## Work required
Please list everything that money pays for according to the sentence beginning "Money pays for" in the campaign finance text below.

Campaign Finance Takeaways from the 2016 Election
|Topics:||Free Speech & Election Law|
|Sponsors:||Environmental Law & Property Rights Practice Group|
2016 was a surprising year in politics. One surprise that hasn’t received much attention yet is the minimal role played by “money in politics” in the presidential election. One of the best-funded candidates in history, Hillary Clinton, lost to an opponent who raised less than half of what she did. Not just that, but independent supporters of Clinton outspent those advocating for Trump nearly 3-to-1.
How did this happen? Part of the explanation is that money’s role in elections is overstated. The list of candidates whose funding advantage failed to translate into votes on Election Day is long, including Eric Cantor, Linda McMahon, David Trone, and many more. Money can’t fool voters into supporting someone they don’t want to support.
But money is certainly an important part of campaigning. Campaign spending helps candidates get their message out and introduce themselves to voters. Money pays for staff, advertising, campaign swag, office space, travel and rallies.
Donald Trump’s unique advantages as a candidate reduced his need for fundraising. As a wealthy businessman, Trump was able to self-fund a significant portion of his campaign early on. More importantly, Trump’s celebrity status and mastery of the media gave him a platform seemingly whenever he wanted one. While other candidates were buying ad time, Trump rallies were often broadcast in real time by CNN, Fox News, and other cable news networks.

## Records supplied
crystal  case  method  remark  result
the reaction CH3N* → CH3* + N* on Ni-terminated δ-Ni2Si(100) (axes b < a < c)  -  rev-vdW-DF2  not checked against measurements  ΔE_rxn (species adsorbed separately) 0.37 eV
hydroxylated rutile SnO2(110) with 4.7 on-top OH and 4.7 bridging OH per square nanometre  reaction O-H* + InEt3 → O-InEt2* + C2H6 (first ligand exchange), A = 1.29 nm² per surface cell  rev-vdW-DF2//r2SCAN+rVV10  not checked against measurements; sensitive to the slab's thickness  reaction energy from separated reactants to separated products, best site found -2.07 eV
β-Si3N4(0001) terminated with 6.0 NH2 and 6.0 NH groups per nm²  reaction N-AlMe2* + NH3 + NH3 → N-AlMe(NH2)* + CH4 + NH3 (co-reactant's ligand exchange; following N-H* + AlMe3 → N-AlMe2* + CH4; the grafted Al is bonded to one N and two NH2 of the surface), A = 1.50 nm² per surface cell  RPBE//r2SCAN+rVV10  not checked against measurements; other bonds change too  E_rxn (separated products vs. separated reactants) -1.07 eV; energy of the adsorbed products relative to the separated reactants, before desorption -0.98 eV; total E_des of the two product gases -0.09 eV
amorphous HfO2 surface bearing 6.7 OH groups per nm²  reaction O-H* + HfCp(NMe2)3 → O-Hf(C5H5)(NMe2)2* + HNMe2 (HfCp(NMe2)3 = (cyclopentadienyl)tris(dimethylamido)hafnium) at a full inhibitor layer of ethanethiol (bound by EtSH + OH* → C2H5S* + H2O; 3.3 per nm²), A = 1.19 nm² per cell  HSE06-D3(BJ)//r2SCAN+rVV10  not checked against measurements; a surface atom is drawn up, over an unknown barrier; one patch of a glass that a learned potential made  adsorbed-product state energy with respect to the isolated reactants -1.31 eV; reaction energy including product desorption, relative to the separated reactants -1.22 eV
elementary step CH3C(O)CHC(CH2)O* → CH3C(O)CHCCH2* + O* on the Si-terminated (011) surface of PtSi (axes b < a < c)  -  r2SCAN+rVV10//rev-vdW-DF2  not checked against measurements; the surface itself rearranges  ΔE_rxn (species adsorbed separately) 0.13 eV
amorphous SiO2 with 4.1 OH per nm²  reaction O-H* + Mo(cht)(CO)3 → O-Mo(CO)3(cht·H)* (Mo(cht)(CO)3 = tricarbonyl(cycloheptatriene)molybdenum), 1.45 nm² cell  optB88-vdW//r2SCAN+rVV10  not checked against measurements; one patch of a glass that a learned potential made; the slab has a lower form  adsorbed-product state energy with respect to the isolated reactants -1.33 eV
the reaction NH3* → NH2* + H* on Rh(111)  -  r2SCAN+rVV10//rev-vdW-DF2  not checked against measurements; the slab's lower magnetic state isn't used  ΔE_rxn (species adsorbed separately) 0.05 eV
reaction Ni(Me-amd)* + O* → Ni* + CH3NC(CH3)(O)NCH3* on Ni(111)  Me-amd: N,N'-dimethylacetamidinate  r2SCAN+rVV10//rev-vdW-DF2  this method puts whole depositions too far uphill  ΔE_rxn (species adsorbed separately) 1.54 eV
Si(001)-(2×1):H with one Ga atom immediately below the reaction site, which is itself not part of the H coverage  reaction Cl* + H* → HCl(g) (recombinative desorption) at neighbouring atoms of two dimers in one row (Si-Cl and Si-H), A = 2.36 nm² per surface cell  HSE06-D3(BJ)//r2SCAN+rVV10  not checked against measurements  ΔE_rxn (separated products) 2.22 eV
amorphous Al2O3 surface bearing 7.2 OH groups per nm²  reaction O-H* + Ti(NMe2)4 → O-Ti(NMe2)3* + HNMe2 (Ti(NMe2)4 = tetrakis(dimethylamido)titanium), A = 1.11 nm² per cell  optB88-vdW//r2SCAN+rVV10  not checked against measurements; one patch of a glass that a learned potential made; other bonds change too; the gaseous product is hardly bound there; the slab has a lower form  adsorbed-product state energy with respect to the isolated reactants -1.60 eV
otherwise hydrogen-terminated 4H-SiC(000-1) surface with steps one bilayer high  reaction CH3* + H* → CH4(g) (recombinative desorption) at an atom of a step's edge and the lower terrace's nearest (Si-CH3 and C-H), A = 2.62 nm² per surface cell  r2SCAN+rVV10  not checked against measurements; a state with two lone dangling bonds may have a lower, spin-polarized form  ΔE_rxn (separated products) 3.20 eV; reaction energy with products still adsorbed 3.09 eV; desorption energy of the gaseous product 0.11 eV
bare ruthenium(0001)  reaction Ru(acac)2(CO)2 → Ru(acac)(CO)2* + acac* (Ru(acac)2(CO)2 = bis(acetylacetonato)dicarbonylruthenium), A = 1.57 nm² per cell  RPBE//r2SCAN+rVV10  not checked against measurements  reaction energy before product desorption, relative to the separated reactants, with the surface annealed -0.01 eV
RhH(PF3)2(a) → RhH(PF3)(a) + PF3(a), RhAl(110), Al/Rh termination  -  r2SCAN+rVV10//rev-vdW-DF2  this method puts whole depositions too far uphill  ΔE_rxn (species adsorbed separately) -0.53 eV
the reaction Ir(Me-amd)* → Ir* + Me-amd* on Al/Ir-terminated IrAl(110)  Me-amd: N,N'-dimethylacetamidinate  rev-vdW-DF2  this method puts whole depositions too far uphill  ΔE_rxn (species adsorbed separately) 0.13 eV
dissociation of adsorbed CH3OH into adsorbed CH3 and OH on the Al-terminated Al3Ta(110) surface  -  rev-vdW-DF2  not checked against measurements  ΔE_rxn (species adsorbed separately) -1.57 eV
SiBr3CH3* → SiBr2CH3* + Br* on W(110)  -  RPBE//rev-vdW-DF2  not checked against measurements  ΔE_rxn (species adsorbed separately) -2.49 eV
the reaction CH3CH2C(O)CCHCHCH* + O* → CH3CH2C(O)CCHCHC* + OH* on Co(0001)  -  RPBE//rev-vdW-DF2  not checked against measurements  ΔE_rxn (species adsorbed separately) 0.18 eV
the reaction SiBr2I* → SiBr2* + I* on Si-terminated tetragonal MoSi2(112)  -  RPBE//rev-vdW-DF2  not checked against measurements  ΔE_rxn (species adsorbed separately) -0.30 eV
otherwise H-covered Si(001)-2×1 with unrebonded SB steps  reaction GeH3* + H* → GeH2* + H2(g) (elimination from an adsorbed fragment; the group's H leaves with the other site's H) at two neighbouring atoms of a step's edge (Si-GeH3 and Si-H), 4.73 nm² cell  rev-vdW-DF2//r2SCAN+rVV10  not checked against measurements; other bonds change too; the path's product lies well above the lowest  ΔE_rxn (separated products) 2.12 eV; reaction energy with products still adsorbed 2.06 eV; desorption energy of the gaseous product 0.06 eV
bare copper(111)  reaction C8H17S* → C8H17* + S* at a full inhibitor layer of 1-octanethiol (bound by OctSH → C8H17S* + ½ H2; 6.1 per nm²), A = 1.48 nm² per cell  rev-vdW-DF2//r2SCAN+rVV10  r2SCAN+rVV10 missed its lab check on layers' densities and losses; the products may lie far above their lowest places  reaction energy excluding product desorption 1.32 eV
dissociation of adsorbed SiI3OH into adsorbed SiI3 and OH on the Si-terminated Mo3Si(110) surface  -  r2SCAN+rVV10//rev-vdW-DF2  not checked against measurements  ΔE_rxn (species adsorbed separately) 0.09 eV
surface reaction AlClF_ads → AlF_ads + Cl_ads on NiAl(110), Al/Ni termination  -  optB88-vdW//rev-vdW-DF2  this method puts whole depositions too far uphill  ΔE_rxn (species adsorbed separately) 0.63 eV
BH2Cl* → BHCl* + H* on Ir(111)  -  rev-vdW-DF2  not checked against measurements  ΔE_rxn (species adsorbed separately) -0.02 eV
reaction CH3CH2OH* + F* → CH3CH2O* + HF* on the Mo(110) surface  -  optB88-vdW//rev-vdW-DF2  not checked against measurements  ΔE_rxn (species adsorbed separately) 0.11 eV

## Response below
- Staff
- Advertising
- Campaign swag
- Office space
- Travel
- Rallies